Asymptotic analysis of diabatic surface hopping algorithm in the adiabatic and non-adiabatic limits

TL;DR

This paper provides an asymptotic analysis of a diabatic surface hopping algorithm, justifying its correct transition rate scaling in the Marcus regime and revealing its mean-field behavior in the adiabatic limit.

Contribution

It offers the first theoretical justification for the diabatic surface hopping algorithm's transition rates and asymptotic behavior across different coupling regimes.

Findings

Correct scaling in Marcus regime for spin-boson model

Conditions ensuring algorithm correctness for general potentials

Mean-field type asymptotic behavior in strong-coupling regime

Abstract

Surface hopping algorithms, as an important class of quantum dynamics simulation algorithms for non-adiabatic dynamics, are typically performed in the adiabatic representation, which can break down in the presence of ill-defined adiabatic potential energy surfaces (PESs) and adiabatic coupling term. Another issue of surface hopping algorithms is the difficulty in capturing the correct scaling of the transition rate in the Marcus (weak-coupling/non-adiabatic) regime. Though the first issue can be circumvented by exploiting the diabatic representation, diabatic surface hopping algorithms usually lack justification on the theoretical level.
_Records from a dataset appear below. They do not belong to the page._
Predictions of a model fitted to DFT (not first-principles results)

compound & theory & interface dipole [eV] \\
\hline
P6/mmm LaGa2(10-12) on Imma SiB3(010) & ML-r2SCAN+rVV10 & -1.38 \\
- triclinic C₁₂H₁₃N₃ in P1̄, no. 2: ML-r2SCAN+rVV10 electron effective mass m* 5.3 mₑ
- monoclinic NaBa₃Ni₅Ag in P2₁/m, no. 11: ML-DFT (r2SCAN) estimated band-gap energy 0.00 eV
- triclinic SnVO(PO₄) in P1̄, no. 2: ML-r2SCAN+U (remark: without LO-TO splitting) highest Γ-point phonon frequency 1068 cm^-1
- amorphous Zr₀.₄Al₀.₂₇La₀.₂₁Nb₀.₁₂O₁.₈₂: ML-r2SCAN with HSE06's shift (remark: a learned potential made the glass; this method failed a lab check) estimated optical band gap (Tauc) 4.72 eV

crystal & symmetry & theory & CBM effective mass [mₑ] \\
\hline
Bi$_2$SiS$_5$ & P2$_1$2$_1$2$_1$ & ML-r2SCAN+rVV10 & 0.66 \\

Properties predicted by machine learning for materials that may not exist (not calculations):

[ML-DFT (r2SCAN)] AlFeRh₄In₂ (R3̄m, no. 166): Im ε_inter at ħω = 1.25 eV = 24.7
[ML-r²SCAN+rVV10] Sr2HgTe3 (Pnma): cell volume per atom = 34.3 Å^3/atom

crystal  functional  remark  Young's modulus E [GPa]
amorphous In9W5Se86  ML-r2SCAN+rVV10  a learned potential made the glass  16.0
melt-quenched amorphous germanium niobium silicon oxide (Nb/(Ge+Nb+Si) = 0.27, Si/(Ge+Nb+Si) = 0.18)  ML-r2SCAN+rVV10  a learned potential made the glass  50.4
amorphous Te82Sc18 oxide  ML-r2SCAN+rVV10  a learned potential made the glass  48.5
melt-quenched amorphous Ge–As–S (16 at.% Ge, 23 at.% As and 61 at.% S)  ML-r2SCAN+rVV10  a learned potential made the glass  14.8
ZrZn2/3C-SiC(001) contact | ML-r2SCAN with HSE06 band edges (remark: this method failed a lab check) | n-type SBH 0.39 eV
BaMn2O24Sr7Ti6 [Amm2] | ML-r2SCAN+U | effective mass of electrons 0.60 m0
Sc3Ta4Zn2 [C2/m] | ML-r²SCAN | predicted band-gap energy 0.00 eV
As2CaMg5Se10Sn [P-1] | ML-r2SCAN+rVV10 (remark: without LO-TO splitting) | top zone-centre optical mode 281 1/cm
Ge4SiO4TeSe5 [C2221] | ML-r²SCAN | shear modulus G 10.7 GPa
S3Se3Ta2Tl2 [P1], (012) facet | ML-r2SCAN+rVV10 | surface energy per unit area 0.27 J/m²
InAlP (In content 81.25%)/InAlAs (In content 81.25%) heterojunction, coherently strained to (110)-oriented In0.9375Ga0.0625P | ML-HSE06 + SOC (remark: this method failed a lab check) | band offset CBM(In0.8125Al0.1875As) − CBM(In0.8125Al0.1875P) -0.33 eV
InAlP (In content 37.5%)/In0.1875Al0.125Ga0.6875P heterojunction, coherently strained to (001)-oriented GaAs | ML-HSE06 + SOC (remark: this method failed a lab check) | band offset VBM(In0.375Al0.625P) − VBM(In0.1875Al0.125Ga0.6875P) -0.36 eV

# ML estimates

When Sc6Sb3AsSe2 [Cmc2_1] is calculated with ML-r2SCAN, the formation energy from the elements is -1.4 eV/atom.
Estimates, from a fitted model

Columns: ML-estimated isotropic shear modulus [GPa]; ML-estimated linear thermal expansion coefficient [10⁻⁶/K]; ML-estimated Debye temperature [K]
Zn0.296Co0.444Fe0.18Mg0.08Al1.99O4 is 97 6.6 754
Al2Co3Ge3S12 is 27.9 11 323
Ni0.74Fe0.18Mg0.08Ga0.4Au1.6O4 is 45.2 8 302
AlCuRh2 (Pm-3m, No. 221) is 80 11 379
Sn0.2Al0.6Co6.32W0.88 is 91 11 425
TaCoGe is 109 8 407
CuAsPdS2 is 34.2 10 283
Sn2Te3SO13 is 22.9 16 270
Ru3N is 109 8 399
SbAu2 is 24.2 18 166
Li3Si5 is 47.7 14 622
Ga4Au3 is 23.5 17 191
Nb0.91Zr0.09 (P63/mmc, No. 194) is 31.9 8.0 250
Cu0.486Ca0.12Mn1.944Al1.98Si3Fe0.47O12 is 92 5.1 694
Mg0.8Mn0.2F2 is 48.9 12 568
Y4Ga2S3 is 46.7 13 342
LaV2Zn13Co2Pt2 is 48.7 14 302
Y2SO6 is 51 11 463
MgGaAsO is 42.4 9 374
Ta0.5Nb0.5BO4 is 154 4.0 722
Sc2As2CuP2O12 is 36.7 7.3 429
La0.4Ce1.6C2.946 is 46.1 10 330
KCaF3 (Pm-3m, No. 221) is 28.3 21 419
Sm2BaAl2O7 is 99 9 528
Rb3SbI3Br3 is 5.6 37 112
Ba0.42Ni4Sn6.03Sb5.97 is 45.6 13 270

Crystal & Space group & System & Theory & ΔM_tot [Bohr magnetons] \\
\hline
Hf3AlN4 & Pm-3m & neutral N vacancy, N-rich & ML-DFT (r2SCAN) & 0.00 \\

# Properties predicted by machine learning for materials that may not exist

crystal & symmetry & case & theory & defect formation energy [eV] \\
\hline
YZn13 & Fm-3c & neutral Y vacancy, Y-rich & ML-r²SCAN & 3.08 \\
Co2S2O9 & C2 & neutral Co vacancy, Co-rich & ML-r²SCAN+rVV10 & 5.64 \\
MgPd$_5$Si & P4/mmm & neutral Pd monovacancy (VPd), Pd-rich regime & ML-r²SCAN & 1.41 \\
ordered Hg$_{0.5}$Zn$_{0.5}$Se & Pmn2$_1$ & neutral Zn monovacancy (VZn), Zn-rich regime & ML-r²SCAN+rVV10 & 2.86 \\
AgSc$_4$O$_{10}$ & Cm & neutral O monovacancy (VO), O-rich regime & ML-r²SCAN & -0.01 \\
CsSiGeS4 & I-42d & neutral S vacancy, S-rich & ML-r²SCAN & 1.43 \\
CuAs2O4 & P42/mbc & neutral Cu vacancy, Cu-rich & ML-r²SCAN+U & 3.01 \\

We consider the diabatic surface hopping algorithm proposed in [Fang, Lu. Multiscale Model. Simul. 16:4, 1603-1622, 2018] and provide the asymptotic analysis of the transition rate in the Marcus regime that justifies the correct scaling for the spin-boson model. We propose two conditions that guarantee the correctness for general potentials. In the opposite (strong-coupling/adiabatic) regime, we derive the asymptotic behavior of the algorithm that interestingly matches a type of mean-field description. The techniques used here may shed light on the analysis for other diabatic-based algorithms.